1. Oct 13, 2006

### Checkfate

Hi,

I am trying to prove $$\frac{tanx+1}{tanx-1}=\frac{secx+cscx}{secx-cscx}$$

I am working on the right side and trying to get it to the same form as the left side.

I get to $$\frac{1+2sinxcosx}{sin^{2}x-cos^{2}x}$$ which I COULD apply the fact that sin2x=2sinxcosx as well as cos^2x-sin^2x=cos2x (after multiplying both top and bottom by -1) but that gets me to

$$\frac{-Sin(2x)-1}{cos(2x)}$$ which looks completely useless!

Anyone see something I don't? Just point me in the right direction :) Thanks again

2. Oct 13, 2006

### Checkfate

oh my god why didn't I see that! lol.

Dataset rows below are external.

The reaction S (adatom) + Ge (top layer) → S (top layer) + Ge (adatom) (an adatom's exchange into the top layer) on clean germanium-terminated silicon (001) surface, 2×1 (surface cell area 2.36 nm²) was studied in RPBE//r²SCAN+rVV10 (remark: not checked against measurements), where its reaction energy equals -0.52 eV.
Vacancy-mediated cobalt diffusion in titanium silicon carbide in No. 194 (Si-site substitutional–vacancy pair, vacancy also on the Si site) was studied in PBEsol on r²SCAN geometries (remark: the same calculation in r2SCAN missed its lab check; a lower path may be missing), where its activation energy of diffusion at a fixed vacancy concentration equals 0.72 eV.
wurtzite AlN with Si on 18.8% of the cation sites and compensating vacancies on 6.25% of the cation sites (stress-free, one quasi-random Al36Si9N48 cell) was studied in DFT-HSE06 (remark: not checked against measurements), where its lattice constant a equals 3.077 Å and its lattice constant c equals 4.937 Å.
Within rev-vdW-DF2//r²SCAN+rVV10, the etch step (*O)2SiF2 + HF(g) + MeOH(g) → (*O)SiF3 + *OH + CH3OH(g) (HF breaking the Si-O back bond, with MeOH as the proton's relay; once the site has reacted with 1 HF) on a-SiO$_{2}$ (4.1 OH/nm²) (Si site, starting coordination 2 F (1.57, 1.58 Å) + 2 O (1.60, 1.61 Å), rupture of the 1.61 Å bond, lateral cell area 1.45 nm²) (remark: r2SCAN+rVV10 missed its lab check on barriers; a higher saddle may lie on the way; one patch of a glass that a learned potential made; one site of one small amorphous model; the surface is metastable, as it has a lower form) is found to have an activation barrier (from the adsorbed state) of 0.60 eV, a transition-state energy (relative to the separated reactants) of -0.98 eV, a reverse barrier (from an intermediate) of 0.24 eV and an overall barrier (largest rise from any state to a later one, desorption included) of 0.98 eV.
Si3N4 in P63/m (β-Si3N4-type structure, in biaxial tension in (11-20), equal strains in the plane, free along its normal) was studied in DFT-PBEsol, where its mean in-plane true stress (at 0.8% biaxial strain) equals 3.69 GPa, its mean in-plane true stress (at 2% biaxial strain) equals 8.94 GPa, its mean in-plane true stress (at 4% biaxial strain) equals 16.9 GPa, its mean in-plane true stress (at 6% biaxial strain) equals 23.9 GPa, its mean in-plane true stress (at 8% biaxial strain) equals 29.9 GPa and its mean in-plane true stress (at 10% biaxial strain) equals 35.1 GPa.
one absorbed water molecule (undissociated or split into a hydroxyl pair) in an amorphous oxide with cation ratio In:Ga:Zn = 5:1:3 (sites beside voids, averaged) was studied in HISS (remark: a learned potential made the glass; not checked against measurements, and a related check on crystals missed), where its energy as two hydroxyls less that as the whole molecule equals -1.01 eV.
an isolated pair of neutral C and Cu atoms (lowest electronic state found, spin-unrestricted) was studied in scalar-relativistic MP2 (remark: unlike r2SCAN's), where its net number of unpaired spins (1.3 Å apart) equals 1 and its net number of unpaired spins (1.4 Å apart) equals 1.
the gas-phase dissociation InCpMe2 → InCpMe + CH3 was studied in ωB97M-V//ωB97X-D3(BJ) (remark: not checked against measurements), where its bond dissociation energy at 0 K equals 2.55 eV.
dissociative ionization of gas-phase PHCl by electron impact to give PH⁺ + Cl + 2e⁻ was studied in ωB97M-V//ωB97X-D3(BJ) (remark: not checked against measurements), where its thermochemical threshold energy at 0 K equals 13.37 eV.
Within HSE06 on r²SCAN+rVV10 geometries, Ca/Zr co-doped zinc-blende AlN (16.7% Ca and 16.7% Zr, as fractions of cation sites) (cell and ions relaxed to zero stress, single Al$_{32}$Ca$_{8}$Zr$_{8}$N$_{48}$ SQS cell) (remark: this method missed its lab check) is found to have a calculated band gap (counting any defect levels) of 2.81 eV.
An In atom (neighbours O at 2.11, 2.12, 2.15, 2.22, 2.24 and 2.42 Å; nearest metal Zn at 2.93 Å; 4.68 Å from the defect) at an O vacancy (charge +1; the missing O was bonded to 1 Ga and 3 Zn; nearest metals Ga at 1.9 Å, Zn at 2.1 Å, Zn at 2.8 Å, Zn at 3.1 Å and Ga at 3.3 Å) in amorphous InGaZnO4 (cooled at 3 K/ps) was studied in LAK on r²SCAN geometries (remark: not checked against measurements; a learned potential made the glass; it may ionize in a larger cell; the isotropic part lacks core polarization; this form is never the stable one in HSE06), where its isotropic ¹¹⁵In hyperfine coupling equals 44.9 MHz, its principal ¹¹⁵In hyperfine value (smallest in size) equals 43.8 MHz, its principal ¹¹⁵In hyperfine value (middle in size) equals 44.1 MHz and its principal ¹¹⁵In hyperfine value (largest in size) equals 46.7 MHz.
La-doped polar orthorhombic Hf$_{0.5}$Zr$_{0.5}$O$_{2}$ (Pca2₁) with La on 18.8% of cation sites and charge-compensating vacancies on 4.69% of O sites (cell and ions relaxed to zero stress, single Hf$_{13}$Zr$_{13}$La$_{6}$O$_{61}$ SQS cell) was studied in DFT-HSE06 (remark: not checked against measurements; the polar phase is strongly distorted), where its Hill bulk modulus equals 180 GPa and its Hill shear modulus equals 81 GPa.
gaseous InBr3⁺ (doublet, cation of: indium tribromide) was studied in ωB97X-D3(BJ), where its zero-point energy equals 0.062 eV.
A surface Ti atom (bonded to H and 8 Si, and to C and In of the adsorbate; level with the adsorbate-free surface's top heavy atom) beside reacted InMe3 (split into C2H6In (on Si and Ti) and CH3 (on Si)) on clean (001)-oriented C54 TiSi$_{2}$ surface (surface coverage 0.64 nm⁻²) was studied in PBEsol ΔSCF on r²SCAN+rVV10 geometries (remark: its lab check passed, but had no case like this; the thin slab distorts; the surface is metastable, as it has a lower form; its calibration, in a metal, may not carry over; other products may be lower), where its core-level Ti 2p3/2 binding energy (from the Fermi level, calibrated to one measured line) equals 454.00 eV.
Within ωB97M-V/C-PCM//B3LYP-D4, the aqueous cleavage of the Si-C bond of Si(OH)3-CH2SiH3 (a cluster model of SiC or SiCO) by HF (2 further explicit waters, etchant at 1 mol/L, dissociative path) (remark: this method missed its lab check; the change with temperature is unreliable) is found to have a log10 of the Eyring rate per bond in s⁻¹ (80 °C, 1 mol/L of etchant) of -12.9.
Within PBEsol on HSE06 geometries, Ge on Al's site in alpha-Al2O3 in R-3c (charge -2, spin 1/2, about C3 symmetry, nucleus: O with 3 Al at 1.78 to 1.86 Å, 2.73 Å from the atom with the most spin, mean of 3 alike) (remark: this charge is never the stable one) is found to have an isotropic ¹⁷O hyperfine coupling a of -30.9 MHz, an axial ¹⁷O hyperfine coupling b (A∥ = a + 2b) of -4.53 MHz, a quadrupole coupling eQVzz/h of ¹⁷O of 3.08 MHz and a net spin on the atom (in its Voronoi cell) of 0.042 electrons.
AlH(CH3)2 adsorbed on Al-terminated θ-CuAl2(001) precovered with 2.2 acac per nm² (1.83 nm² cell, acac: acetylacetonate) was studied in rev-vdW-DF2 (remark: the surface itself rearranges; the layer rearranges into a lower form than its reference), where its shortest bond from adsorbate Al to surface Cu equals 2.52 Å, its shortest bond from adsorbate Al to surface Al equals 2.72 Å, its shortest bond from adsorbate C to surface Al equals 2.23 Å, its shortest bond from adsorbate H to surface Al equals 1.77 Å, its longest Al-C bond length within the adsorbate equals 2.17 Å and its Al-H bond length within the adsorbate equals 1.73 Å.
Gallium-site titanium in gallium phosphide (lowest-energy structure taken separately for each charge) was studied in DFT-r2SCAN (remark: not checked against measurements), where its relaxation volume (charge 0) equals 5.9 Å³, its slope of the formation energy with tensile biaxial strain in the (001) plane (charge 0, minimum over orientations) equals -49 meV/%, its slope of the formation energy with tensile biaxial strain in the (001) plane (charge 0, maximum over orientations) equals -13 meV/%, its slope of the formation energy with tensile strain under uniaxial stress along [110] (charge 0, minimum over orientations) equals -24 meV/% and its slope of the formation energy with tensile strain under uniaxial stress along [110] (charge 0, maximum over orientations) equals -6 meV/%.
Within ωB97M-V//ωB97X-D3(BJ), gaseous WF2Cl (name: chlorodifluorotungsten) is found to have a W 5d share of the orbital emptied by vertical ionization of 81 %, a F 2p share of the orbital emptied by vertical ionization of 16 % and a root-mean-square radius of the orbital emptied by vertical ionization of 1.2 Å.
Within RPBE//rev-vdW-DF2, the reaction Al(hfac)(CH3)* → Al(CH3)* + hfac* on Rh(211) (hfac: hexafluoroacetylacetonate) is found to have an activation barrier from the adsorbed reactant of 1.05 eV.
zinc-blende-type AlN alloyed with Gd at a cation fraction of 33.3% (cell and ions relaxed to zero stress, single Al$_{32}$Gd$_{16}$N$_{48}$ SQS cell) was studied in DFT (LDA) (remark: not checked against measurements), where its energy relative to the wurtzite phase equals 83.0 meV per formula unit.
the gas-phase ion-pair formation e⁻ + Si(GeH3)F3 → SiF3⁻ + GeH3⁺ + e⁻ was studied in PBE0-D3(BJ)//ωB97X-D3(BJ) (remark: not checked against measurements), where its thermochemical threshold energy at 0 K equals 9.03 eV.
Dissolved Cu in TaN in P-6m2 (rich limits set by the pure elements or spontaneous vacancies, ignoring other compounds) was studied in DFT-r2SCAN (remark: this method missed its lab check; may not be converged with the cell's size; this route is in doubt), where its equilibrium activation energy of diffusion by N vacancies, from its most stable site (Ta-rich) equals 7.25 eV and its equilibrium activation energy of diffusion by N vacancies, from its most stable site (N-rich) equals 15.21 eV.
dissociative ionization of gas-phase SiHClI$_{2}$ by electron impact to give SiHI$_{2}$⁺ + Cl + 2e⁻ was studied in r²SCAN-D4//ωB97X-D3(BJ) (remark: not checked against measurements), where its thermochemical threshold energy at 0 K equals 11.81 eV.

I was looking at that step ( I had the exact same work shown) and thought that was an important step, but dividing by cos x just never popped into my head, lol. Anyways, thanks a ton :).

3. Oct 13, 2006

### HallsofIvy

Actually, starting from
$$\frac{tanx+1}{tanx-1}=\frac{secx+cscx}{secx-cscx}$$
and multiplying the numerator and denominator of the right side by sin x gives the result immediately.

4. Oct 13, 2006

### Checkfate

lol, how do you see this stuff? I don't even start thinking about solving it until at least the 3rd step. Maybe I answered my own question here... lol :)

Thanks to both of you, I am going to start looking for a way to immediately put it into the desired form at EVERY step from now on.

Last edited: Oct 13, 2006